Task goal ::
Nothing but the lines from the start of the entries through the line containing "Calculations on LiRhSe2" should appear in the answer, each given exactly.

++++ Entries shown

First-principles data

With MS1, we obtain for CdNbF₆ (Fm-3m, cubic) (remark: doubtful: the average over energy may be far from the value at the Fermi level itself, and can even change the other way) a density of states within about 0.2 eV of the Fermi level of 1.968 states/eV per atom.
Calculations on Al₂Si₂O₇ (P2₁/m, monoclinic) with AM05 yield a mean electron effective mass of 0.43 m_e.
Calculations on MgMnFe₂N (P4/mmm, tetragonal) with PBEsol+DMFT yield a calculated band gap of 0.00 eV.
Calculations on Ba₄As₂S (Fd-3m, cubic) with PBE0 yield a calculated smallest direct gap of 2.174 eV.
Calculations on LiRhSe2 (P-3m1) with PET-OMAD-S (machine-learned potential) (remark: without LO-TO splitting) yield a highest zone-center phonon frequency of 307 cm-1.
With SevenNet-0 (machine-learned potential), we obtain for CuGaO₂ (Fdd2, orthorhombic) a volume of 12.1 Å³/atom. When CuGaO2 (R-3m) is measured, the volume is 11.32 Å³/atom (diffraction).
Calculations on Nb₃CrN₄ (R-3m, rhombohedral) (keeping the Hf₃CrN₄ lattice) with LDA (remark: doubtful) yield a net magnetic moment of 0.26 μB/atom.
Calculations on KDyTe₂ (R-3m, rhombohedral) with GGA-PBEsol yield a lowest optical phonon at the zone centre (negative if imaginary) of 88.84 cm⁻¹.
With rev-vdW-DF2, we obtain for Mo₂VTe₆ (C2/m, monoclinic) a lattice constant a of 17.47 Å, a lattice constant b of 3.452 Å, a lattice constant c of 8.107 Å, a density of 7.203 g/cm³, a mean distance to the nearest neighbour of 2.709 Å and a β of the conventional cell of 108.0 °.
With vdW-DF3-opt2, we obtain for Ga₅Al₃Te₃Se₅ (P3m1, trigonal) a calculated smallest direct gap of 0.480 eV.
Calculations on Ba₂AuNiSb₂ (P-6m2, hexagonal) with WC yield a density of states within about 0.2 eV of the Fermi level of 0.642 states/eV per atom.
With LDA, we obtain for C₂₈H₂₆N₄S₄ (P-1, triclinic) (1.5 GPa) (remark: doubtful: the cell isn't fully relaxed) a volume of 8.6 Å³/atom. As measured, C28H26N4S4 (P-1) at ambient pressure has a volume of 10.55 Å³/atom (133 K, diffraction).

Simulation summary

Within PET-MAD-S 1.6 (machine-learned potential), ScPd$_6$Sn$_2$ [#189] (remark: without LO-TO splitting) is found to have a highest phonon wavenumber at q = 0 (without LO–TO splitting) of 245 1/cm.
LaClAt$_2$ [#160] (+3% biaxial strain in (0001), no Poisson relaxation) was studied in N12-SX, where its calculated direct band gap equals 2.956 eV and its hole conductivity effective mass (directional harmonic mean) equals 0.573 mₑ.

Simulation summary

r²SCAN and HSE06 gives Lu5Gd3O12 in #1 a static dielectric constant κ of 13. r²SCAN gives tau-MnAl in P4/mmm (at 600 K) an ω at 50% κ_ph accumulation of 149 cm⁻¹ and an ω at 90% κ_ph accumulation of 268 cm⁻¹.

DFT results

MoNi2S5 in P3m1
functional: r2SCAN+rVV10
remark: the magnetic order is undecided
net magnetic moment μ: 0.0 μB per atom

Fe3O4 in R-3
functional: DFT-HSE06
net magnetic moment μ: 0.0 μB per atom
experiment: Fe3O4 (inverse spinel, Fd-3m): saturation moment per atom = 0.57 μB

C16H2O6N16Se18S2 in P-1
functional: r2SCAN+D4
net magnetic moment μ: 0.0 μB per atom

NbO6RbSnSr in F-43m
functional: DFT-r2SCAN
net magnetic moment μ: 0.0 μB per atom

B11PSi2 in Cmc2_1
functional: DFT-r2SCAN
net magnetic moment μ: 0.0 μB per atom

B6PtZr4 in Cmmm
functional: DFT-r2SCAN
net magnetic moment μ: 0.0 μB per atom

Na2MnN2 in Ibam
functional: DFT-PBEsol
net magnetic moment μ: 0.0 μB per atom

Co3Ni in Fm-3m
functional: DFT-r2SCAN
net magnetic moment μ: 1.6 μB per atom

F4Fe3GaO4 in Pmc2_1
functional: r2SCAN+U
net magnetic moment μ: 0.0 μB per atom

ordered Sc0.5Ga0.5N in P3m1
functional: DFT-r2SCAN
net magnetic moment μ: 0.0 μB per atom

RuIr2O7 in P42/mnm
functional: r2SCAN+rVV10
remark: the magnetic order is undecided
net magnetic moment μ: 0.1 μB per atom

LaNiB in Cmce
functional: DFT-r2SCAN
net magnetic moment μ: 0.0 μB per atom

AuNbSbTe4 in Cmc21
functional: r2SCAN+rVV10
net magnetic moment μ: 0.0 μB per atom

GeSb2Se5 in P-1
functional: HSE06+D3
net magnetic moment μ: 0.0 μB per atom

Mg2N4SiSr2 in P-1
functional: DFT-r2SCAN
net magnetic moment μ: 0.0 μB per atom

Ba4CaGe in P4/nmm
functional: DFT-r2SCAN
net magnetic moment μ: 0.0 μB per atom

AuNSSi in P2_1/c
functional: r2SCAN+rVV10
net magnetic moment μ: 0.0 μB per atom

Cu2GaGe in P3m1
functional: DFT-r2SCAN
net magnetic moment μ: 0.0 μB per atom

hexagonal B2Re
functional: DFT-r2SCAN
net magnetic moment μ: 0.0 μB per atom

Fe8Ge in R-3
functional: r2SCAN+rVV10
net magnetic moment μ: 2.3 μB per atom

Cu3FeGaRh3O9 in P3m1
functional: r2SCAN+U
remark: the magnetic order is undecided
net magnetic moment μ: 0.0 μB per atom

AgCuF6K2 in P2_1/c
functional: r2SCAN+U+rVV10
net magnetic moment μ: 0.0 μB per atom

Nb2Se5 in Pm
functional: r2SCAN+rVV10
remark: the magnetic order is undecided
net magnetic moment μ: 0.1 μB per atom

NiSe4 in I4/mmm
functional: r2SCAN+rVV10
net magnetic moment μ: 0.0 μB per atom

DFT results

Crystal, Symmetry, Method, Remark, Extinction coefficient at 589 nm
HfAl2Ga, "F222, #22", DFT (LDA), doubtful, 2.023
Pd5Pt7Al4, "Amm2, #38", DFT-r2SCAN, doubtful, 3.925
SrPd3Ga, "P4/nmm, #129", DFT-r2SCAN, doubtful, 3.283
Bi2OS2, "Cmc2_1, #36", DFT-PBEsol, doubtful: two programs disagree under PBEsol, 0.920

Computed values

| crystal | system | theory | average vanadium–chlorine bond length [Å] | average V=O bond length [Å] | mean V–O(hydroxo) distance [Å] | average vanadium–water bond length [Å] | number of H-bonds donated to outer-shell waters | number of solute–outer water hydrogen bonds with the solute as acceptor |
|---|---|---|---|---|---|---|---|---|
| [VOCl(OH)(H2O)2](aq) | trigonal bipyramidal, doublet | B3LYP-D4/C-PCM with 12 explicit outer waters | 2.390 | 1.593 | 1.920 | 2.005 | 5 | 3 |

Computed values

| compound | space group | case | method | remark | result | experiment |
|---|---|---|---|---|---|---|
| elemental selenium (Se) | #152 | at 1.5 GPa | WC | - | theoretical lowest direct bandgap 0.247 eV | Se (P21/c) at ambient pressure: optical gap 2.25 eV (optical absorption edge) |
| MgZnW2O8 | P2 | - | HSE06@PBE | - | theoretical band-gap energy 4.94 eV | - |
| argentous fluoride (AgF) | #221 | - | vdW-DF-cx | - | atomic volume 12.9 Å³/atom | AgF (Fm-3m): volume 14.89 Å³/atom (diffraction) |
| Pb2ZrSnO6 | Fm-3m | - | HSE06@PBE | - | theoretical lowest direct bandgap 3.674 eV | - |
| LiCu₇O₄ | #12 | - | PBEsol | without LO-TO splitting | top zone-centre optical mode 749 cm⁻¹ | - |
| LaLi₂In | #225 | at 1 GPa | r²SCAN | - | average DOS within approximately ±0.2 eV of the Fermi level 0.230 states/eV per atom; mean Fermi velocity ⟨v_F⟩ 4.198 10⁵ m/s | - |
| PtPdNi2Si4 | Pm | - | r²SCAN | - | electronic DOS g(E_F) 0.344 states/eV per atom | - |
| WMoS₄ | #187 | -1.5% biaxial strain in the (0001) plane | PBE+D3(BJ) | - | lattice strain perpendicular to the (0001) planes 0.514 % | - |
| MnCoPd₃Pt₃ | #25 | - | PBE | - | magnetic moment 0.97 μ_B/atom | - |
| SnGePb | #44 | - | PBEsol | - | atomic volume 32.4 Å³/atom | - |
| Ti₃Ta₃Al₂C₄ | #164 | - | PET-MAD-S 1.6 (machine-learned potential) | - | lowest optical phonon frequency at Γ (imaginary shown as negative) 56.19 cm⁻¹ | - |
| CrZn3As2Cl2 | Cmm2 | +4.5% shear strain between [010] and [001] | PBEsol | - | magnetic moment 0.49 μ_B/atom | - |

When a Ga atom (bonded to 4 O; 2.36 Å from the defect) at an O vacancy (charge +2; the missing O was bonded to 3 In and 1 Ga; nearest metals In at 2.2 Å, Ga at 2.4 Å, In at 2.4 Å, In at 2.6 Å and Ga at 3.4 Å) in glassy InGaZnO4 is calculated with r²SCAN (remark: not checked against measurements; a learned potential made the glass; without the cell's charged background, about 0.2 eV higher per unit of positive charge; with the core hole its sign may differ), the initial-state Ga 1s binding energy relative to the average for gallium in the defect-free film is 0.70 eV and the change in the atom's initial-state Ga 1s binding energy on introducing the defect is 0.38 eV.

* SiO2(101) (α-cristobalite, single SiOH: 4.9 nm⁻²), surface O atom (bonded to Si, and to W of the adsorbate; 0.1 Å above the adsorbate-free surface's top heavy atom) beside the adsorbed product of the step O-WF5* + NH3 → O-WF4(NH2)* + HF (earlier: WF6 binds at O-H and loses F as HF), coverage 0.61 per nm²: HSE06 ΔSCF on r2SCAN+rVV10 geometries (remark: its lab check passed, but had no case like this; the product may have lower forms) O 1s core-level binding energy (CLBE, from the surface's pre-adsorption vacuum level, aligned to one measured peak) 538.49 eV, O 1s chemical shift referenced to the substrate's own O 1s line 0.53 eV
* a-HfO2 with OH coverage of 6.7 nm⁻², surface O atom (bonded to H and Hf, and to Hf of the adsorbate; level with the adsorbate-free surface's top heavy atom; one of 2 alike) beside intact adsorbed HfI4, coverage 0.84 per nm²: HSE06 ΔSCF on r2SCAN+rVV10 geometries (remark: its lab check passed, but had no case like this; one small patch, and a learned potential made the glass) O 1s core-level binding energy (CLBE, from the surface's pre-adsorption vacuum level, aligned to one measured peak) 536.46 eV, O 1s chemical shift referenced to the substrate's own O 1s line 2.11 eV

{"formula": "trigonal In2Zn2O5 (indium zinc oxide)", "sg": "#164", "case": "lattice fixed to that of Sc2Zn2O5", "xc": "GW (G₀W₀@PBE)", "computed band gap E_g [eV]": 2.1, "observed": "In2Zn2O5 (phase not stated): band gap = 2.8 eV (n-type conducting)"}
{"formula": "triclinic C7H10N2O2", "sg": "#2", "xc": "r²SCAN+D3(BJ)", "a-axis length [Å]": 5.921, "lattice constant b [Å]": 6.068, "lattice parameter c [Å]": 10.71, "mass density [g/cm³]": 1.481, "average nearest-neighbor distance ⟨d_NN⟩ [Å]": 1.121, "d_min(C–first shell) [Å]": 1.085}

Simulation summary

At the DFT (r2SCAN) level, a (100)-oriented surface of Rb2NbO3F [#107] (film thickness 4.0 Å) shows an electron affinity of 0.58 eV.

According to PET-OMat-S (machine-learned potential), Ni2AuIn4 [#166] has a shear modulus (Hill average) of 24.21 GPa, a Young's modulus (Hill average) of 65.39 GPa, an elastic constant C11 of 95.37 GPa, an elastic constant C12 of 57.32 GPa, an elastic constant C13 of 59.46 GPa and an elastic constant C33 of 114.5 GPa.

According to OFR2, La5P4Sb [#12] has a calculated band gap of 0.00 eV.

According to PET-MAD-S 1.6 (machine-learned potential), IrZn8 [#139] (remark: without LO-TO splitting) has a highest zone-center phonon frequency of 191 cm⁻¹.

Simulation summary

| Formula | Case | Theory | Remark | Initial-state O 1s core-level binding energy shift relative to the O average in the defect-free film [eV] | Defect-induced initial-state shift in the O 1s binding energy of the same atom [eV] |
|---|---|---|---|---|---|
| In-Ga-Zn oxide (amorphous, 1:3:6 metal atomic ratio) | O atom (of a hydroxyl; neighbours Ga at 1.99 Å (which has 4 O), Zn at 2.03 Å (4 O), Zn at 2.15 Å (4 O); H at 0.969 Å; 0.97 Å from the defect) at interstitial H (charge +1; as a hydroxyl; nearest metals Ga at 2.4 Å, Zn at 2.4 Å, Zn at 2.6 Å, Ga at 3.2 Å and Zn at 3.4 Å) | DFT (r2SCAN) | not checked against measurements; a learned potential made the glass; without the cell's charged background, about 0.2 eV higher per unit of positive charge; with the core hole its sign may differ | 1.23 | 1.40 |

Within PBEsol, Zr2VIn3 (R-3m, #166) (remark: without LO-TO splitting) is found to have a top zone-centre optical mode of 345 1/cm.

SrSnS3 (Pnma, #62) (with the lattice vectors of CaSnS3) was studied in PBEsol (remark: without LO-TO splitting), where its top zone-centre optical mode equals 354 1/cm.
Calculated properties

PET-OMAD-S (machine-learned potential) gives ordered Ge0.875Sn0.125 (space group Pmn2_1, No. 31) a bulk modulus of 58 GPa.
PBE+D3(BJ) gives K2Na2OBr2 (space group I4/mmm, No. 139) (remark: doubtful: it includes the strain energy of another functional's geometry) a formation energy of -1.53 eV per atom.
PBEsol gives Ti3Mo3Co7 (space group R3m, No. 160) a volume of 12.2 Å³ per atom.
PBEsol gives Ba2CaWS6 (space group I4/m) (+3% biaxial strain in the (100) plane) a volume of 25.1 Å³ per atom.
PBE predicts that LaLuAl2O6 (space group I-42m) (+1.5% biaxial strain in the (001) plane, other dimensions held) has a mean distance to the nearest neighbour of 2.016 Å, a shortest distance from Al to its first shell of neighbours of 1.891 Å and a longest distance from Al to its first shell of neighbours of 1.953 Å.
PBE predicts that cubic CsO4Cl has a calculated band gap of 5.33 eV.
When LiAlO2 (P41212) is measured, the formation enthalpy is -1188.7 kJ/mol (γ, 298.15 K, solution calorimetry). PBEsol predicts that LiAlO2 (lithium metaaluminate) (space group P4_12_12, No. 92) has a formation energy of -2.79 eV per atom.
PBE predicts that Ti4Mo2CN (space group P-3m1, No. 164) has a density of states within about 0.2 eV of the Fermi level of 0.911 states/eV per atom.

DFT results

When MoNb2TaS8 in P-6m2, #187 is calculated with GFN1-xTB (tight binding) (remark: doubtful: it relaxed to a cell whose proportions differ from the given one's by over 8%; without LO-TO splitting), the ω_max(Γ) is 397 cm⁻¹.
We ran DFT (PBEsol) on Co2Fe3Mn2 in Cm, #8 (remark: without LO-TO splitting) and found that its ω_max(Γ) is 321 cm⁻¹.
We ran PET-OMAD-S (machine-learned potential) on MoTaHf4Zr2Ge4 in I4mm, #107 (remark: without LO-TO splitting) and found that its ω_max(Γ) is 261 cm⁻¹.
When Ir2Ni2GeSi in P4/mmm, #123 is calculated with MACE-MPA-0 (machine-learned potential) (remark: without LO-TO splitting), the ω_max(Γ) is 354 cm⁻¹.
When RhTa in P21/m, #11 is calculated with HSE06 hybrid DFT (remark: without LO-TO splitting), the ω_max(Γ) is 213 cm⁻¹.
We ran DFT (PBEsol) on magnesium indium telluride (MgIn2Te4) in Ama2, #40 (remark: without LO-TO splitting) and found that its ω_max(Γ) is 271 cm⁻¹.
When a 2D form of Bi2O2ClBr (biaxially strained in plane by -1%) is calculated with DFT-LDA (remark: without LO-TO splitting), the ω_max(Γ) is 535 cm⁻¹.
When BaSb3 in P21/c, #14 is calculated with SevenNet-0 (machine-learned potential) (remark: without LO-TO splitting), the ω_max(Γ) is 126 cm⁻¹.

crystal  space group  case  theory  calculated bandgap [eV]  measured
ordered Si$_{0.5}$Ge$_{0.5}$  #15  (001) surface plane, H-passivated thin film, t = 5.6 Å  PBEsol  2.06  Si0.5Ge0.5 (alloy, amorphous): optical gap = 1.43 eV (film, hydrogenated a-Si,Ge:H, about 50 at.% Ge, magnetron sputtered, Tauc plot)
YCd4SbS2O2  P4/mmm  -  HSE06  0.00  -
fluorite-type magnesium fluoride  -  -  HSE06@PBE  8.69  MgF2 (P42/mnm): band gap = 12.4 eV (reflectance)
tellurium  #152  (0001) surface plane, 6.0 Å thin film  r²SCAN  0.33  bulk Te (P3121): band gap = 0.33 eV
Cr2TiS4  C2/m  (001) surface, 5.3 Å film  AM05  0.00  -
copper indium telluride  #115  2D form, 2L  PBEsol+D3(BJ)  0.44  bulk CuInTe2 (chalcopyrite, I-42d): band gap = 0.96 eV (300 K)
C40 tantalum digermanide  -  (0001) surface plane, 11.3 Å thin film  PBE  0.00  bulk TaGe2 (C40, P6222): band gap = 0 eV (a metal, no gap)
Sc$_{4}$AlGaN$_{6}$  #12  -  WC  0.63  -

{"compound": "cubic perovskite CaCsBr3", "space_group": "Pm-3m, No. 221", "method": "WC", "calculated band gap [eV]": 4.3}
{"compound": "Si7C", "space_group": "P-4m2, No. 115", "system": "oxygen-for-carbon substitution (O_C), 1 in 4", "method": "RPBE", "density of electronic states g(E) within roughly 0.4 eV on either side of the Fermi level [states/eV per atom]": 0.046}
{"compound": "ordered Mg0.5Zn0.5O", "space_group": "P4/mmm, No. 123", "system": "neutral magnesium antisite on the zinc site (Mg_Zn), under -0.75% of biaxial strain in the (001) plane, 32-atom cell, from the pure elements", "method": "r²SCAN", "remark": "doubtful: it includes the strain energy of another functional's geometry", "E_form [eV]": -3.0}
{"compound": "SnZrS4", "space_group": "P2/m, No. 10", "system": "isolated sheet, 3 layers", "method": "r2SCAN+D3(BJ)", "EA [eV]": 6.4}
{"compound": "In4GaAs2Sb3", "space_group": "R3m", "system": "(11-20) surface, 8.9 Å film", "method": "GGA-PBEsol", "IP [eV]": 4.7}
{"compound": "ordered Hg0.5Zn0.5S0.5Se0.5", "space_group": "P3m1, No. 156", "system": "(11-20) face, 10.1 Å film", "method": "GGA-PBEsol", "EA [eV]": 4.5}
{"compound": "orthorhombic MgGeN2", "observed": "MgGeN2 (Pna21): band gap = 4.28 eV (film, optical transmittance)", "method": "HSE06@PBE", "calculated band gap [eV]": 4.1}
{"compound": "Ga", "space_group": "Cmce", "method": "WC", "density of electronic states g(E) within roughly 0.4 eV on either side of the Fermi level [states/eV per atom]": 0.247}
{"compound": "TiTa2NbO8", "space_group": "P-1, No. 2", "method": "MACE-MPA-0 (machine-learned potential)", "incompressibility [GPa]": 213}
{"compound": "AlGa2As3", "space_group": "Imm2, No. 44", "system": "(010) face, 18.3 Å film", "method": "PBE+D3", "IP [eV]": 5.1}
{"compound": "GaCuTe2", "space_group": "R3m, No. 160", "system": "phosphorus-for-tellurium substitution (P_Te) (next to 1 Cu and 3 Ga), 25% P", "method": "r²SCAN", "density of electronic states g(E) within roughly 0.4 eV on either side of the Fermi level [states/eV per atom]": 0.257}
{"compound": "MgZnCd2O4", "space_group": "Amm2", "method": "r²SCAN", "E_f [eV/atom]": -1.7}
At the CHGNet 0.3.0 (machine-learned potential) level, As1 Cr1 Cu1 I1 [R3m, rhombohedral] shows a V/N of 24.6 Å^3/atom.
At the rev-vdW-DF2 level, B4 In1 P5 [R3m, rhombohedral] shows a V/N of 14.3 Å^3/atom.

## Sc2Mg2Zr4Nb2Al9 (space group P-6m2)
r²SCAN results
E_form: -0.44 eV/atom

++++++++

Expected answer ::
First-principles data

With MS1, we obtain for CdNbF₆ (Fm-3m, cubic) (remark: doubtful: the average over energy may be far from the value at the Fermi level itself, and can even change the other way) a density of states within about 0.2 eV of the Fermi level of 1.968 states/eV per atom.
Calculations on Al₂Si₂O₇ (P2₁/m, monoclinic) with AM05 yield a mean electron effective mass of 0.43 m_e.
Calculations on MgMnFe₂N (P4/mmm, tetragonal) with PBEsol+DMFT yield a calculated band gap of 0.00 eV.
Calculations on Ba₄As₂S (Fd-3m, cubic) with PBE0 yield a calculated smallest direct gap of 2.174 eV.
Calculations on LiRhSe2 (P-3m1) with PET-OMAD-S (machine-learned potential) (remark: without LO-TO splitting) yield a highest zone-center phonon frequency of 307 cm-1.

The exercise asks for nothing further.